The Wildcats haven't known anything but disappointment for too long. Since 1946, only two of 10 Kentucky football coaches won more games than they lost. Paul "Bear" Bryant won 60 games in eight seasons from 1946 to '53, before he left for greater success at Texas A&M and then, of course, Alabama. Bill Curry lost twice as many games as he won during seven seasons at Kentucky. Hal Mumme twice led the Wildcats to a .500 finish in SEC play over four seasons, but then NCAA sanctions ran him out of town.

The Wildcats were even the butt of Spurrier's jokes -- after he arrived at South Carolina. Before this season, Spurrier suggested the Gamecocks' season-ending win over rival Clemson last season didn't mean as much because the Tigers lost to Kentucky in the Gaylord Hotels Music City Bowl.

"We thought we did something big, beating Clemson -- then Kentucky beat them also," Spurrier said at the time.

Spurrier has never lost in 14 games against Kentucky.

"For all those long-suffering UK fans, I guess it would be [special to beat Spurrier]," Brooks said. "I've been hearing that from a lot of people."
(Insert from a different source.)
In experiments on Y (P63/mmc), the resistivity is 72 μΩ cm (α, hcp, in the basal plane, 298 K), the resistivity is 34.6 μΩ cm (hexagonal, single crystal, along c, 298 K) and the electron–phonon coupling constant is 0.3 (α). hcp Y in P63/mmc was studied in DFT-PBEsol (remark: doubtful), where its ab-plane electron-phonon resistivity at 300 K equals 70.69 micro-ohm cm, its phonon-limited electrical resistivity ρ_c at 300 K equals 32.57 micro-ohm cm, its λ_ep equals 0.667 and its electronic mean free path at T = 300 K equals 2.169 nm.
Mo3Cu in Pm-3m was studied in DFT (LDA), where its volume equals 14.0 Å3/atom.
In experiments on unstrained TiN (rock-salt (B1), Fm-3m), the band gap is 0 eV (a metal, no gap). Within DFT (r2SCAN), titanium mononitride in Fm-3m (in the unit cell of HfN) is found to have a theoretical band-gap energy of 0.00 eV.
InGaAlP3 in P3m1 was studied in DFT-PBEsol, where its reciprocal of the direction-averaged inverse hole effective mass equals 0.236 m_e.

Kentucky never had a chance to beat Spurrier -- or any other team of consequence -- in the recent past. Besides being the red-headed stepchild to Kentucky's ultra-successful basketball program, the football team also has battled recruiting and geographical disadvantages.

"Kentucky's a great place and they've got great fans," said Mumme, who's now the coach at New Mexico State. "I always thought every six to eight years, you could be good enough to challenge in the SEC and could probably go to a bowl game once every three or four years. I thought that was about as good as you could do."

Mumme said Kentucky's location -- it is the northernmost school in the 12-team SEC -- made recruiting more difficult. Mumme said there were usually five or six blue-chip recruits from high schools in Kentucky each year and as many as 10 in-state prospects who could become SEC starters.

"There aren't a lot of good players in Kentucky," Mumme said. "You've got to try to get those top guys and everybody else wants them, too. The best players in the state get recruited by everybody: the Big Ten schools, Notre Dame and Louisville. So you've got to go elsewhere to find players. When you go down to Georgia, Florida or Alabama to get players, those kids are driving by a bunch of SEC schools to come to your place. You really have to convince them you're going to do something different."

Brooks has done something different at Kentucky, mainly win games. But even Brooks, who led Oregon to the 1994 Rose Bowl and coached the St. Louis Rams for two years, labored through three consecutive losing seasons. Last year, the Wildcats finally turned the corner and finished 8-5.

"To be where we are, based on where we had to come from, I feel pretty good about it," Brooks said. "But if we want to continue to do what we'd like to do, we have to keep getting better."

Now Brooks has the Wildcats on the verge of unprecedented success. And perhaps no one saw it coming -- except Burton, of course.

"We believed it," Burton said. "But it's one thing to believe it and talk about it, and it's an entirely different thing to go out and do it. It's like a dream. If you dream about something, the only thing you can do is go out and put yourself in position to make it happen. We've got to go out and win games."

The Wildcats are nearly halfway there.